(WHAT IS NEEDED)
Print each entry below precisely as shown.

───── SOURCE DATA ─────

Calculated properties

At the HISS level, a (100) thin film of Ni4Ir (~8 Å thick ({310} of the parent cubic lattice), outermost Ni replaced by Fe) shows a net magnetic moment μ of 1.25 μB per atom.
According to r²SCAN, the (110) surface of neptunium monotelluride [Fm-3m] (thickness t = 8.6 Å) has a calculated E_g of 0.00 eV.
According to PBEsol, SnGa3Pd2Sc6 [I4mm] has a calculated E_g of 0.00 eV.
At the r²SCAN+D3(BJ) level, the I_Te defect in tetradymite (Bi2Te2S) (on 1 of 14 sublattice sites) shows a calculated largest energy gap near the Fermi level of 0.554 eV and a calculated electronic gap between occupied and empty levels of 0.000 eV. In the lab, undoped Bi2Te2S (R-3m) shows a band gap of 0.22 eV (polycrystal, from the Seebeck coefficient against temperature).
At the SevenNet-0 (machine-learned potential) level, the Ge_Al defect (site 2 of 3) in Al3In5As8 [Cm] (on 1 of 6 sublattice sites) shows a substitution energy of 1.07 eV.
At the HSE06 level, the B_C defect in CoHgC4N4Se4 [I-4] (25% B doping) (remark: doubtful: it relaxed to a cell whose proportions differ from the given one's by over 8%) shows a calculated largest energy gap near the Fermi level of 1.859 eV, a calculated electronic gap between occupied and empty levels of 1.102 eV, a total spin magnetic moment of the cell of 4 μB and a largest single-site spin moment (m_max) of 2.668 μB.
At the vdW-DF-C09 level, a neutral Pt-on-Hf antisite in Mg2HfPt3 [P-3m1] (36-atom cell, from the pure elements) (remark: doubtful: it includes the strain energy of another functional's geometry) shows an E_f of 2.01 eV.
At the PET-OMat-S (machine-learned potential) level, HgZn3Cd2S5Te [P1] shows an incompressibility of 55 GPa.
According to PET-OMAD-S (machine-learned potential), the (001) surface of Hf2VC3 [I4/mmm] (13.3 Å film) has a surface formation energy of 1.67 J/m².
At the SCAN level, Co substituting for Ga (4-fold site) in Ca2Ga2O5 [Ima2] (25% Co) shows a total spin magnetic moment of the cell of 4 μB and a largest single-site spin moment (m_max) of 2.934 μB.
At the HSE06 level, the (110) surface of InGeI3 [Cmcm] (thickness t = 12.4 Å) (remark: doubtful: the cells may differ in a second way, such as a distortion that only some of them made, so their differences needn't come from the stated change) shows an EA of 3.60 eV.
According to AM05, the neutral Vac_Cu defect (site 2 of 3) in Cu4Te2S [P2_1/m] (28-atom cell, μ_i = μ_i(pure element)) (remark: doubtful: it includes the strain energy of another functional's geometry) has an E_f of 0.58 eV.
According to HSE06, Zn4Pd4Ba3 [I-42m] has a density of electronic states g(E) within roughly 0.4 eV on either side of the Fermi level of 0.479 states/eV per atom.
At the TM level, the neutral Vac_U defect in AuCu3-type Pb3U [Pm-3m] (supercell of 32 atoms, under uranium-rich conditions) (remark: not the ground state; doubtful: it includes the strain energy of another functional's geometry) shows an E_f of -0.25 eV.
At the r²SCAN+rVV10 level, cubic germanium selenide shows a polycrystalline shear modulus in the Voigt-Reuss-Hill approximation of 51.30 GPa, a polycrystalline Young's modulus (Hill) of 122.7 GPa, an elastic stiffness constant C11 of 188.8 GPa, an elastic stiffness constant C12 of 6.48 GPa, an elastic stiffness constant C44 of 34.20 GPa and a Poisson's ratio from the Hill-averaged bulk and shear moduli of 0.196.
According to PBEsol, the Sb_Si defect in zinc metasilicate [Ibam] (on 1 of 8 sublattice sites) has a substitution energy of 5.99 eV.
At the r²SCAN+SOC level, the neutral C_i defect in Nb10Si6C [P-31m] (34-atom cell, μ_i = μ_i(pure element)) shows an E_f of -0.43 eV.
At the HSE06 level, YAgZrS4 [Imma] shows a calculated E_g of 1.52 eV.
At the PBEsol level, the Au_Ag defect (next to 4 Ag, 5 Co and 3 Cu) in Cu3Ag2Co2 [Cm] (on 1 of 10 sublattice sites) shows a density of electronic states g(E) within roughly 0.4 eV on either side of the Fermi level of 0.736 states/eV per atom, a spin polarization near the Fermi level of -57.08 %, a total spin magnetic moment of the cell of 15.83 μB and a largest single-site spin moment (m_max) of 1.660 μB.
According to PBEsol, the (11-20) surface of SnGaTi4 [P-6m2] (thickness t = 9.2 Å) has a surface formation energy of 1.70 J/m².
At the LDA level, the In_Ge defect (next to 4 Sn) in Sn5Ge7 [P3] (on 1 of 21 sublattice sites) (remark: doubtful: it includes the strain energy of another functional's geometry) shows a substitution energy of 0.49 eV.
According to PET-OMat-S (machine-learned potential), Ga4Al2PSb4As [P1] has an incompressibility of 51 GPa.
At the MS0 level, the (010) surface of Zr2PtGe [P21/m] (3.9 Å film) (remark: doubtful: it includes the strain energy of another functional's geometry) shows a surface formation energy of 1.93 J/m².
According to PBEsol, the (110) surface of SrHN [I4mm] (thickness t = 13.2 Å) has an EA of 1.28 eV.
At the HSE06 level, the (100) surface of Al2AuPtLa [P4/nmm] (thickness t = 4.4 Å) shows a calculated E_g of 0.00 eV.
According to HSE06, AlGaCu4TiSc [P4/mmm] has a density of electronic states g(E) within roughly 0.4 eV on either side of the Fermi level of 0.232 states/eV per atom.
According to r²SCAN+SOC, Ta3WN4 [C2] has a density of electronic states g(E) within roughly 0.4 eV on either side of the Fermi level of 0.315 states/eV per atom and a mixing energy relative to WN and TaN in the I41md structure of 2.828 meV per atom.
According to r²SCAN, MoNb4CN4 [P3m1] has an a-axis length of 2.946 angstrom and a lattice constant c of 14.34 angstrom.
At the r²SCAN+rVV10 level, the (10-11) surface of Al2Pd4Mg3 [P-3m1] (thickness t = 10.3 Å) shows a calculated E_g of 0.00 eV.
At the LDA level, a (100) film of ScZrIn (about 8 Å thick, with Pb for the outermost In) shows an E_vac − E_F of 3.49 eV.
At the r²SCAN level, TiHfN2 [I4_1/amd] shows an a-axis length of 4.399 angstrom, a lattice constant c of 8.786 angstrom, a mass density of 9.936 g/cc, a mean nearest-neighbour (NN) spacing of 2.191 angstrom and a shortest nearest-neighbor distance of 2.189 angstrom.
At the r²SCAN level, NbHf6C7 [R-3m] shows an a-axis length of 3.264 angstrom and a lattice constant c of 55.98 angstrom.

─────

(EXERCISE RESPONSE)
Calculated properties

At the HISS level, a (100) thin film of Ni4Ir (~8 Å thick ({310} of the parent cubic lattice), outermost Ni replaced by Fe) shows a net magnetic moment μ of 1.25 μB per atom.
According to r²SCAN, the (110) surface of neptunium monotelluride [Fm-3m] (thickness t = 8.6 Å) has a calculated E_g of 0.00 eV.
According to PBEsol, SnGa3Pd2Sc6 [I4mm] has a calculated E_g of 0.00 eV.
At the r²SCAN+D3(BJ) level, the I_Te defect in tetradymite (Bi2Te2S) (on 1 of 14 sublattice sites) shows a calculated largest energy gap near the Fermi level of 0.554 eV and a calculated electronic gap between occupied and empty levels of 0.000 eV. In the lab, undoped Bi2Te2S (R-3m) shows a band gap of 0.22 eV (polycrystal, from the Seebeck coefficient against temperature).
At the SevenNet-0 (machine-learned potential) level, the Ge_Al defect (site 2 of 3) in Al3In5As8 [Cm] (on 1 of 6 sublattice sites) shows a substitution energy of 1.07 eV.
At the HSE06 level, the B_C defect in CoHgC4N4Se4 [I-4] (25% B doping) (remark: doubtful: it relaxed to a cell whose proportions differ from the given one's by over 8%) shows a calculated largest energy gap near the Fermi level of 1.859 eV, a calculated electronic gap between occupied and empty levels of 1.102 eV, a total spin magnetic moment of the cell of 4 μB and a largest single-site spin moment (m_max) of 2.668 μB.
At the vdW-DF-C09 level, a neutral Pt-on-Hf antisite in Mg2HfPt3 [P-3m1] (36-atom cell, from the pure elements) (remark: doubtful: it includes the strain energy of another functional's geometry) shows an E_f of 2.01 eV.
At the PET-OMat-S (machine-learned potential) level, HgZn3Cd2S5Te [P1] shows an incompressibility of 55 GPa.
According to PET-OMAD-S (machine-learned potential), the (001) surface of Hf2VC3 [I4/mmm] (13.3 Å film) has a surface formation energy of 1.67 J/m².
At the SCAN level, Co substituting for Ga (4-fold site) in Ca2Ga2O5 [Ima2] (25% Co) shows a total spin magnetic moment of the cell of 4 μB and a largest single-site spin moment (m_max) of 2.934 μB.
At the HSE06 level, the (110) surface of InGeI3 [Cmcm] (thickness t = 12.4 Å) (remark: doubtful: the cells may differ in a second way, such as a distortion that only some of them made, so their differences needn't come from the stated change) shows an EA of 3.60 eV.
According to AM05, the neutral Vac_Cu defect (site 2 of 3) in Cu4Te2S [P2_1/m] (28-atom cell, μ_i = μ_i(pure element)) (remark: doubtful: it includes the strain energy of another functional's geometry) has an E_f of 0.58 eV.
According to HSE06, Zn4Pd4Ba3 [I-42m] has a density of electronic states g(E) within roughly 0.4 eV on either side of the Fermi level of 0.479 states/eV per atom.
At the TM level, the neutral Vac_U defect in AuCu3-type Pb3U [Pm-3m] (supercell of 32 atoms, under uranium-rich conditions) (remark: not the ground state; doubtful: it includes the strain energy of another functional's geometry) shows an E_f of -0.25 eV.
At the r²SCAN+rVV10 level, cubic germanium selenide shows a polycrystalline shear modulus in the Voigt-Reuss-Hill approximation of 51.30 GPa, a polycrystalline Young's modulus (Hill) of 122.7 GPa, an elastic stiffness constant C11 of 188.8 GPa, an elastic stiffness constant C12 of 6.48 GPa, an elastic stiffness constant C44 of 34.20 GPa and a Poisson's ratio from the Hill-averaged bulk and shear moduli of 0.196.
According to PBEsol, the Sb_Si defect in zinc metasilicate [Ibam] (on 1 of 8 sublattice sites) has a substitution energy of 5.99 eV.
At the r²SCAN+SOC level, the neutral C_i defect in Nb10Si6C [P-31m] (34-atom cell, μ_i = μ_i(pure element)) shows an E_f of -0.43 eV.
At the HSE06 level, YAgZrS4 [Imma] shows a calculated E_g of 1.52 eV.
At the PBEsol level, the Au_Ag defect (next to 4 Ag, 5 Co and 3 Cu) in Cu3Ag2Co2 [Cm] (on 1 of 10 sublattice sites) shows a density of electronic states g(E) within roughly 0.4 eV on either side of the Fermi level of 0.736 states/eV per atom, a spin polarization near the Fermi level of -57.08 %, a total spin magnetic moment of the cell of 15.83 μB and a largest single-site spin moment (m_max) of 1.660 μB.
According to PBEsol, the (11-20) surface of SnGaTi4 [P-6m2] (thickness t = 9.2 Å) has a surface formation energy of 1.70 J/m².
At the LDA level, the In_Ge defect (next to 4 Sn) in Sn5Ge7 [P3] (on 1 of 21 sublattice sites) (remark: doubtful: it includes the strain energy of another functional's geometry) shows a substitution energy of 0.49 eV.
According to PET-OMat-S (machine-learned potential), Ga4Al2PSb4As [P1] has an incompressibility of 51 GPa.
At the MS0 level, the (010) surface of Zr2PtGe [P21/m] (3.9 Å film) (remark: doubtful: it includes the strain energy of another functional's geometry) shows a surface formation energy of 1.93 J/m².
According to PBEsol, the (110) surface of SrHN [I4mm] (thickness t = 13.2 Å) has an EA of 1.28 eV.
At the HSE06 level, the (100) surface of Al2AuPtLa [P4/nmm] (thickness t = 4.4 Å) shows a calculated E_g of 0.00 eV.
According to HSE06, AlGaCu4TiSc [P4/mmm] has a density of electronic states g(E) within roughly 0.4 eV on either side of the Fermi level of 0.232 states/eV per atom.
According to r²SCAN+SOC, Ta3WN4 [C2] has a density of electronic states g(E) within roughly 0.4 eV on either side of the Fermi level of 0.315 states/eV per atom and a mixing energy relative to WN and TaN in the I41md structure of 2.828 meV per atom.
According to r²SCAN, MoNb4CN4 [P3m1] has an a-axis length of 2.946 angstrom and a lattice constant c of 14.34 angstrom.
At the r²SCAN+rVV10 level, the (10-11) surface of Al2Pd4Mg3 [P-3m1] (thickness t = 10.3 Å) shows a calculated E_g of 0.00 eV.
At the LDA level, a (100) film of ScZrIn (about 8 Å thick, with Pb for the outermost In) shows an E_vac − E_F of 3.49 eV.
At the r²SCAN level, TiHfN2 [I4_1/amd] shows an a-axis length of 4.399 angstrom, a lattice constant c of 8.786 angstrom, a mass density of 9.936 g/cc, a mean nearest-neighbour (NN) spacing of 2.191 angstrom and a shortest nearest-neighbor distance of 2.189 angstrom.
At the r²SCAN level, NbHf6C7 [R-3m] shows an a-axis length of 3.264 angstrom and a lattice constant c of 55.98 angstrom.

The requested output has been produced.